Climate change affecting composition of Yukon forests, study finds

·3 min read
Kluane National Park, Yukon. A new study says climate change is linked to aspen trees competing against white spruce forests in the Kluane region. (Sean Kilpatrick/The Canadian Press - image credit)
Kluane National Park, Yukon. A new study says climate change is linked to aspen trees competing against white spruce forests in the Kluane region. (Sean Kilpatrick/The Canadian Press - image credit)

Deciduous trees are expanding in several areas of Yukon because of effects linked to climate change, according to new research.

Kirsten Reid, the lead author of a study published in Environmental Reviews, told CBC News that drought, wildfire and permafrost thaw are changing the makeup of forests. She said coniferous trees, which dominate Yukon forests, seem to be fighting a losing battle against deciduous trees, such as aspen.

That's what appears to be happening in the Yukon's Kluane region, where aspens are expanding into grasslands, but white spruce aren't. The study states ideal growing conditions for this type of tree are likely to become "increasingly rare."

"Through to 2090," the study states, "projections across Yukon include shifts from boreal forest to grasslands, Arctic tundra to shrublands and forests, and alpine tundra to forest, with the incursion of Northern American 'prairie-type grasslands.'"

Herschel Island, located off the northernmost point of the territory, is known for its sweeping tundra. Shrubs are becoming bigger and more widespread in the area, said Reid, a PhD candidate at Memorial University.

"It's really obvious that changes are happening," she said.

Major patterns point to large changes

Researchers reviewed studies on the issue that date back to the 1980s and identified major patterns that point to large changes in the composition of forests.

Reid said there's evidence that wildfires can significantly alter dominant tree types in a given area. She added the problem is getting worse as wildfires become more frequent and intense.

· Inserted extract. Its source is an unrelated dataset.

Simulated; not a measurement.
{"formula": "AgScTe2", "space_group": "P-42_1m", "property": "electric field gradients and quadrupole couplings", "method": {"name": "r²SCAN+rVV10", "program": "dft", "known_error": "In our tests on 74 crystals, 83 quadrupole couplings of various elements lay typically 10% from the measured ones, and within 25% four times in five, though small ones can be far off."}, "notes": ["The gradients are for atoms at rest. Vzz is the tensor's principal value of largest size. A coupling is the size of eQVzz/h, for the isotope's tabulated quadrupole moment Q (Stone, IAEA, INDC(NDS)-0833, 2021).", "Spin–orbit coupling is left out, which can move the gradients at and beside Te. In our tests it moved some heavy elements' by next to nothing, and Bi's in Bi₂Se₃ by over half.", "The remaining notes are on the crystal's structure and ground state.", "r²SCAN+rVV10 puts Cu's and Ag's filled d levels too high, so such a compound's gap is typically 0.6 to 1.1 eV too narrow, and can close."], "caution": "The crystal's structure or ground state is in some doubt; see the notes after the results.", "structure": {"cell": {"a": 6.884, "c": 4.455}, "sites": [["Ag", "2a", 0, 0, 0], ["Sc", "2c", 0, 0.5, 0.1934], ["Te", "4e", 0.2005, 0.7005, 0.7058]], "relaxed_in": "r²SCAN+rVV10", "starting_structure": "a calculated one, made by putting other elements into a structure from the Materials Project or the Crystallography Open Database and relaxing it with the learned potential PET-OMat"}, "values": {"sites": {"Ag": {"Vzz_1e21_V_per_m2": 4.62, "asymmetry": 0.0}, "Sc": {"Vzz_1e21_V_per_m2": -0.27, "asymmetry": 0.5, "Vzz_axis": "along c", "isotope": "45Sc", "quadrupole_coupling_size_MHz": 1.44, "highest_NQR_line_MHz": 0.3}, "Te": {"Vzz_1e21_V_per_m2": -7.83, "asymmetry": 0.69}}}, "ground_state": {"method": "r²SCAN+rVV10", "program": "dft", "energy_above_hull_meV_per_atom": 18, "magnetic_order": "none"}, "notes_on_the_results": {"notes": ["The remaining notes are on the crystal's structure and ground state.", "Another structure of this formula, one built by analogy with a form of AgScSe₂, in space group P-3m1, lies 14 meV per atom below the crystal."]}, "run_times": {"this_property": ["r²SCAN+rVV10 single point with electric field gradients (8 atoms, 180 k-points): 15 s on 4 vCPUs (AMD EPYC)."]}}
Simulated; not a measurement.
{"formula": "La2AuInTe5", "space_group": "Cmc2_1", "property": "effective masses", "method": {"name": "r²SCAN+rVV10 without spin–orbit coupling or phonons, as the bare bands' conductivity masses, averaged over each edge's carriers at 300 K", "program": "The DFT code and BoltzTraP2 26.3.1", "known_error": "In our tests against HSE06 with spin–orbit coupling, r²SCAN's mean masses were 8% off for the electrons of 12 semiconductors and 13% off for the holes of nine, which were mostly too light."}, "notes": ["A carrier's mass is the harmonic mean over directions.", "The distance to the next band is the least at one k-point, among the states within 0.1 eV of the edge.", "Spin–orbit coupling on its heavy atoms can change the masses markedly.", "Coordinates of k are in the reciprocal axes of the conventional cell.", "The remaining notes are on the crystal's structure and ground state.", "Without spin–orbit coupling, a narrow gap in r²SCAN+rVV10 of a compound of Sb, Te, Hg or Tl can be too wide as well as too narrow.", "With spin–orbit coupling a gap in r²SCAN+rVV10 is usually too narrow, so it needn't be nearer the real one than the gap without."], "caution": "The crystal's structure or ground state is in some doubt; see the notes after the results.", "values": {"electron_mass_mₑ": 0.29, "electron_masses_by_direction_mₑ": {"along a": 0.22, "along b": 0.3, "along c": 0.4}, "electron_density_of_states_mass_mₑ": 0.28, "effective_density_of_conduction_states_at_300_K_per_cm3": 3.7e+18, "conduction_bottom_at": "Γ", "distance_to_the_next_conduction_band_eV": 0.48, "hole_mass_mₑ": 0.82, "hole_masses_by_direction_mₑ": {"along b": 0.41, "along a": 1.2, "along c": 2.5}, "hole_density_of_states_mass_mₑ": 1.7, "effective_density_of_valence_states_at_300_K_per_cm3": 5.7e+19, "valence_top_at": "near k = (0.08, 0, 0)", "distance_to_the_next_valence_band_eV": 0.0}, "structure": {"cell": {"a": 4.493, "b": 19.534, "c": 13.108}, "sites": [["La", "4a", 0, 0.1186, 0], ["La", "4a", 0, 0.126, 0.379], ["Au", "4a", 0, 0.2608, 0.5666], ["In", "4a", 0, 0.4139, 0.2102], ["Te", "4a", 0, 0.0374, 0.6028], ["Te", "4a", 0, 0.3032, 0.3471], ["Te", "4a", 0, 0.3105, 0.0343], ["Te", "4a", 0, 0.3691, 0.6892], ["Te", "4a", 0, 0.4958, 0.3944]], "relaxed_in": "r²SCAN+rVV10", "starting_structure": "a calculated one from the Alexandria database"}, "ground_state": {"method": "r²SCAN+rVV10", "program": "dft", "energy_above_hull_meV_per_atom": 61, "magnetic_order": "none"}, "notes_on_the_results": {"notes": ["The remaining notes are on the crystal's structure and ground state.", "The ground state's band edges weren't searched for again with spin–orbit coupling, so its gap with that may be too wide."]}, "run_times": {"this_property": ["r²SCAN+rVV10 single point with band energies, 6 runs (18 atoms, 80 k-points): from 26 s (bands at 28 k-points) to 2.5 min (bands at 251 k-points) on 16 vCPUs, summing to 11 min.", "BoltzTraP2, band interpolation and Boltzmann transport (18 atoms, 6 bands, 663 irreducible k-points): 15 s on 4 vCPUs (AMD EPYC).", "Together these used 3.1 vCPU-hours."]}}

"But it also changes the plants that we see on the ground. Similar things are happening after a big permafrost thaw," she said. "From our perspective, it's really important to realize that there are things that we can do," Reid said.

What needs to be done 

The study points to a lack of data on the problem in some areas, including in Arctic and subarctic subalpine zones. That's why it's calling for regional efforts such as satellite imagery and plot sampling.

Don Reid, a co-author of the study and a conservation zoologist with the Wildlife Conservation Society, told CBC News there's more that can — and should — be done to give some plant species a boost.

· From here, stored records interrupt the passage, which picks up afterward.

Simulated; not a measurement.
{"formula": "KHgPd2F8", "space_group": "P-1", "property": "Bader charges", "method": {"name": "r²SCAN, with Bader's analysis of the density", "program": "our DFT code", "known_error": "In our tests on over 100 crystals, our DFT code's and VASP's mean charges of an element differed by 0.01 e in the median, and by about 0.3 e at most, in perchlorates, where our DFT code's match a calculation with all the electrons."}, "notes": ["A Bader charge is not an oxidation state: in a salt it's usually smaller, and in an alloy it also counts how the atoms share the space.", "Our own script averages the atoms' charges, and gives any maximum of the density on a bond between two like atoms of a non-metal or metalloid to those atoms.", "Electrons between the atoms, as in an electride, count as an atom's unless the density has a maximum there.", "The values leave out spin–orbit coupling.", "The remaining notes are on the crystal's structure and ground state.", "Without a U, r²SCAN can turn an insulating oxide or halide with moments into a metal.", "r²SCAN can give a metal moments that are too large, or that the real one lacks, and can choose the wrong order."], "caution": "The crystal's structure or ground state is in some doubt; see the notes after the results.", "structure": {"cell": {"a": 4.289, "b": 5.333, "c": 8.186, "alpha": 83.5, "beta": 88.41, "gamma": 80.96}, "sites": [["K", "1a", 0, 0, 0], ["Hg", "1b", 0, 0, 0.5], ["Pd", "2i", 0.4933, 0.5025, 0.2738], ["F", "2i", 0.0959, 0.7366, 0.2993], ["F", "2i", 0.1107, 0.7336, 0.7458], ["F", "2i", 0.423, 0.275, 0.4754], ["F", "2i", 0.4352, 0.2859, 0.9256]], "relaxed_in": "r²SCAN", "starting_structure": "a calculated one from the Alexandria database"}, "values": {"mean_charges_e": {"K": 0.91, "Hg": 1.38, "Pd": 1.39, "F": -0.63}, "mean_basin_volumes_Å3": {"K": 18.3, "Hg": 17.9, "Pd": 16.0, "F": 14.0}}, "ground_state": {"method": "r²SCAN", "program": "our DFT code", "energy_above_hull_meV_per_atom": 72, "magnetic_order": "ferromagnetic", "kind_of_order_is_decided_in_this_method": false}, "notes_on_the_results": {"notes": ["The remaining notes are on the crystal's structure and ground state.", "The magnetic order is undecided, since the lowest states are too close to rank with confidence."]}, "run_times": {"this_property": ["Our DFT code, r²SCAN single point with Bader charges (12 atoms, 576 k-points, spin-polarised): 92 s on 16 vCPUs (Intel Xeon)."]}}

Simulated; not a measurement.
{"formula": "Ge3AsP2", "space_group": "C2/m", "property": "orbital make-up of the electronic states", "method": {"name": "r²SCAN+rVV10, with Löwdin's projections of the states", "program": "our DFT code", "known_error": "In our tests on 61 crystals, our DFT code and VASP agreed within 0.05 eV on a centre and 1 point on a share nine times in ten, but another choice of orbitals often changes a share by 10 to 60% of itself, and typically moves a centre by 0.1 eV, or by 0.3 for an early metal's d and 0.7 for a metal's p."}, "notes": ["Our DFT code projects the states on free atoms' orbitals, made orthogonal by Löwdin's method, and our own script averages over energy, so counts and shares are approximate.", "A shell's centre is the mean energy of the middle 80% of its filled states, over all its element's atoms, and its marks are the means around their 10% and 90% points. Its count includes its share of the bonds, so a formally empty shell has one too.", "Energies are from the valence-band top, and states are counted down to −17 eV. A shell may have gaps between its marks, so its centre is a mean and needn't be a level. Weight in a distant band can pull a mark far out, and the centre too.", "The shares of the highest filled and the lowest empty state are means over any states that are degenerate with them. Those within 0.3 eV can differ, since a flatter band nearby can outweigh that state.", "The rest of the states lies in shells that aren't named, such as most elements' outer s, or in no orbital, as between the atoms."], "caution": "The crystal's structure or ground state is in some doubt; see the notes after the results.", "structure": {"cell": {"a": 15.775, "b": 3.68, "c": 9.45, "beta": 103.79}, "sites": [["Ge", "4i", 0.069, 0, 0.0923], ["Ge", "4i", 0.2524, 0, 0.7077], ["Ge", "4i", 0.3708, 0, 0.5801], ["As", "4i", 0.3407, 0, 0.958], ["P", "4i", 0.0393, 0, 0.3271], ["P", "4i", 0.3435, 0, 0.3259]], "relaxed_in": "r²SCAN+rVV10", "starting_structure": "a calculated one from the Open Quantum Materials Database"}, "values": {"filled_shells": {"Ge 4s": {"electrons_per_atom": 1.3, "centre_eV": -9.69, "lower_mark_eV": -13.5, "upper_mark_eV": -5.1}, "Ge 4p": {"electrons_per_atom": 2.5, "centre_eV": null, "lower_mark_eV": null, "upper_mark_eV": -1.8}, "As 4s": {"electrons_per_atom": 1.7, "centre_eV": -10.79, "lower_mark_eV": -13.6, "upper_mark_eV": -4.3}, "As 4p": {"electrons_per_atom": 3.4, "centre_eV": -3.47, "lower_mark_eV": -8.0, "upper_mark_eV": -1.5}, "P 3p": {"electrons_per_atom": 3.5, "centre_eV": -3.65, "lower_mark_eV": -8.2, "upper_mark_eV": -1.5}}, "shares_within_0.3_eV_of_the_valence_band_top_percent": {"P 3p": 56, "Ge 4p": 23, "As 4p": 6, "Ge 4s": 4, "the rest": 11}, "shares_within_0.3_eV_of_the_conduction_band_bottom_percent": {"Ge 4s": 25, "Ge 4p": 23, "P 3p": 19, "As 4p": 19, "As 4s": 3, "the rest": 12}, "shares_of_the_highest_filled_state_percent": {"P 3p": 58, "Ge 4p": 21, "Ge 4s": 5, "As 4p": 4, "the rest": 12}, "shares_of_the_lowest_empty_state_percent": {"Ge 4s": 30, "As 4p": 23, "Ge 4p": 20, "P 3p": 12, "As 4s": 1, "the rest": 13}}, "ground_state": {"method": "r²SCAN+rVV10", "program": "our DFT code", "energy_above_hull_meV_per_atom": 4, "magnetic_order": "none"}, "notes_on_the_results": {"notes": ["Part of Ge 4p lies far down, among the s bands, which pull its lower mark down to −11.7 eV, and can pull its centre too, which comes out at −4.95 eV, so neither is given as a value.", "The remaining notes are on the crystal's structure and ground state.", "At its size, the gap in r²SCAN+rVV10 is typically 20 to 40% too narrow, by our tests, and can be under half the real one."]}, "run_times": {"this_property": ["Our DFT code, r²SCAN+rVV10 single point with density of states (12 atoms, 256 k-points, 1,536-point k-mesh for the density of states): 58 s on 16 vCPUs (AMD EPYC)."]}}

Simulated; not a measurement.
{"formula": "Mg3ZrZn4", "space_group": "P4/mmm", "property": "plasma frequency and Fermi velocity", "method": {"name": "r²SCAN", "program": "The DFT code and BoltzTraP2 26.3.1", "known_error": "In our tests on 28 metals, its plasma frequencies missed the measured ones by 13% in the median and were mostly too high, most of all in the magnets Fe and FeSn, at 1.7 and 2.6 times the measured."}, "notes": ["BoltzTraP2 interpolated the bands from 147 irreducible k-points. The sums over the Fermi surface are at 300 K, without spin–orbit coupling. The plasma frequency is Drude's, unscreened. All electrons are taken to have one mean free path λ, which isn't calculated. Correlations that make electrons heavier are left out."], "structure": {"cell": {"a": 4.488, "c": 6.898}, "sites": [["Mg", "1a", 0, 0, 0], ["Mg", "1b", 0, 0, 0.5], ["Mg", "1c", 0.5, 0.5, 0], ["Zr", "1d", 0.5, 0.5, 0.5], ["Zn", "4i", 0, 0.5, 0.2458]], "relaxed_in": "r²SCAN", "starting_structure": "a calculated one from the Alexandria database"}, "values": {"plasma_frequency_eV": 5.24, "rms_fermi_velocity_1e5_m_per_s": 7.69, "resistivity_times_mean_free_path_1e-16_ohm_m2": 14.8, "lowest_plasma_frequency_eV": 4.24, "highest_plasma_frequency_eV": 5.68, "resistivity_times_mean_free_path_along_best_axis_1e-16_ohm_m2": 12.7, "resistivity_times_mean_free_path_along_worst_axis_1e-16_ohm_m2": 21.9}, "ground_state": {"method": "r²SCAN", "program": "dft", "energy_above_hull_meV_per_atom": 46, "magnetic_order": "none"}, "notes_on_the_results": {"notes": ["The plasma frequency is 5.68 eV in the ab plane and 4.24 along c, with a root mean square of 5.24. On their own k-mesh, these sums have 0.31 states per eV and atom at the Fermi level.", "The resistivity times λ is 12.7 × 10⁻¹⁶ Ω m² in the ab plane and 21.9 along c, with a harmonic mean of 14.8."]}, "run_times": {"this_property": ["r²SCAN single point with band energies, 2 runs (8 atoms, 288 k-points): 10 s (bands at 65 k-points) and 15 s (bands at 147 k-points) on 4 vCPUs (AMD EPYC).", "r²SCAN single point with band energies (8 atoms, 288 k-points, bands at 320 k-points): 9 s on 16 vCPUs (AMD EPYC).", "BoltzTraP2, band interpolation and Boltzmann transport, 2 runs (8 atoms, 4 bands): 8 s (65 irreducible k-points) and 8 s (147 irreducible k-points) on 4 vCPUs (AMD EPYC).", "Together these used 5.1 vCPU-minutes."]}}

He said that can mean planting more lodgepole pine and black spruce, both of which are under pressure.

"The net benefit, overall, is trying to maintain more diversity across the landscape and fighting back against what looks to be a trend toward homogenization," he said.

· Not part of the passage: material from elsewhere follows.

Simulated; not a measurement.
{"formula": "AgAlO2", "space_group": "P6_3/mmc", "property": "vacancy", "of": {"defect": "Ag vacancy", "charge": 0}, "method": {"name": "r²SCAN supercell, relaxed in a fixed cell", "program": "dft", "known_error": "In 25 pure metals the vacancy's energy was 0.3 eV from the measured one on average and up to 1.1 eV off, and five vacancies other than O's in compounds with a gap were 0.2 to 1.1 eV too low; no alloy or metallic compound was checked, and of magnetic compounds only two oxides, whose O vacancies were 0.3 and 0.9 eV too high."}, "notes": ["It is in a supercell of 96 atoms that repeats every 10.0 Å.", "In the compound the chemical potential of Ag is at most its element's, and wherever it is lower, the vacancy costs less by as much.", "This functional tends to spread holes that may really be localised, with a distortion and a deep level, and no starting structure was made to localise one.", "Only the neutral defect was calculated, though in a crystal with a gap a charged one may cost less.", "The remaining notes are on the crystal's structure and ground state.", "r²SCAN puts Cu's and Ag's filled d levels too high, so such a compound's gap is typically 0.8 to 1.5 eV too narrow, and can close."], "values": {"formation_energy_with_its_atom_put_in_its_element_eV": 1.45, "the_same_with_no_atom_moved_eV": 1.79, "element_as": "fcc Ag (space group Fm-3m)", "change_of_net_moment_muB": null}, "structure": {"cell": {"a": 2.88, "c": 12.26}, "sites": [["Ag", "2c", "1/3", "2/3", 0.25], ["Al", "2a", 0, 0, 0], ["O", "4f", "1/3", "2/3", 0.0779]], "relaxed_in": "r²SCAN", "starting_structure": "a measured one from the Crystallography Open Database"}, "ground_state": {"method": "r²SCAN", "program": "dft", "energy_above_hull_meV_per_atom": 0, "magnetic_order": "none"}, "notes_on_the_results": {"notes": ["Relaxing moves the nearest atoms: 2 O by 0.02 Å outwards on average.", "It has no moment in this cell, where both spins share an odd number of electrons equally, though a lone vacancy would have at least one unpaired. The crystal's gap in r²SCAN is 1.90 eV, and the vacancy leaves 1.0 holes in the valence band or near it.", "A learned potential (PET-OMat) gave DFT its first guess, and found no other low minimum by pushing the atoms around this vacancy."]}, "run_times": {"this_property": ["The learned potential PET-OMat, relaxations of a supercell with a vacancy (95 atoms, 1 defect position): 52 s on 16 vCPUs (AMD EPYC).", "r²SCAN relaxation in a fixed cell, 2 runs (2×2×2 k-mesh): 23 s (95 atoms, 4 steps) and 36 s (96 atoms, 5 steps) on 16 vCPUs (AMD EPYC).", "r²SCAN single point, 3 runs (95 atoms): from 37 s (3×3×3 k-mesh) to 2.3 min (2×2×2 k-mesh, spin-polarised) on 16 vCPUs (AMD EPYC), summing to 3.6 min.", "r²SCAN single point, 3 runs: from 5 s (8 atoms, 324 k-points) to 53 s (95 atoms, 2×2×2 k-mesh) on 4 vCPUs (AMD EPYC), summing to 63 s.", "Together these used 91 vCPU-minutes.", "Its runs, timed or not, include those on the perfect crystal, but not any shared ones behind its element's energy."]}}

When forests become less diverse, that's when other problems take shape, he added.

In this case, when deciduous trees overtake conifers, that can impact key food sources for wildlife, including caribou, which rely heavily on lichen.

"We don't need to just sit back and say, 'Well this is just a whole bunch of negative things that are going to happen here because climate change is affecting the natural world,'" he said.

"We can try and intervene in some of these things. We can try and direct some of the processes that are happening in nature, so that we can moderate some potential negative effects."